▸ Exercise: A copy is needed of each line in the records that has the word "potential".

[Dataset entries]
*** Block opens ***
Calculated properties

When orthorhombic copper monoxide (CuO) [Cmce] (+1% uniaxial deformation along [100], cell otherwise fixed) is calculated with GGA-PBEsol, the average DOS within approximately ±0.2 eV of the Fermi level is 0.774 states/eV per atom, the ΔE vs. the undeformed cell is 0.976 meV atom⁻¹ and the stress along the uniaxial loading direction (positive for tension) is 3.331 GPa.
When Hf2TiSiC4 [P3m1] (P3m1 order with 30% unlike pairs) is calculated with PET-OMat-S (machine-learned potential), the Debye temperature from elastic wave velocities is 366.9 K.
In the lab, unstrained CsPbBr3 (Pnma) shows a volume of 39.83 Å³/atom (diffraction). We ran GGA-PBEsol on beta-caesium lead bromide (under uniaxial strain of -2% in the [001] direction) and found that its V/N is 39 A^3/atom.
When cubic RhCoHgAl [F-43m] is calculated with MACE-MPA-0 (machine-learned potential), the lowest optical-branch frequency at the BZ center (negative for an imaginary mode) is 161.1 cm⁻¹.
*** Block closes ***
▸ Task solution:
When Hf2TiSiC4 [P3m1] (P3m1 order with 30% unlike pairs) is calculated with PET-OMat-S (machine-learned potential), the Debye temperature from elastic wave velocities is 366.9 K.
When cubic RhCoHgAl [F-43m] is calculated with MACE-MPA-0 (machine-learned potential), the lowest optical-branch frequency at the BZ center (negative for an imaginary mode) is 161.1 cm⁻¹.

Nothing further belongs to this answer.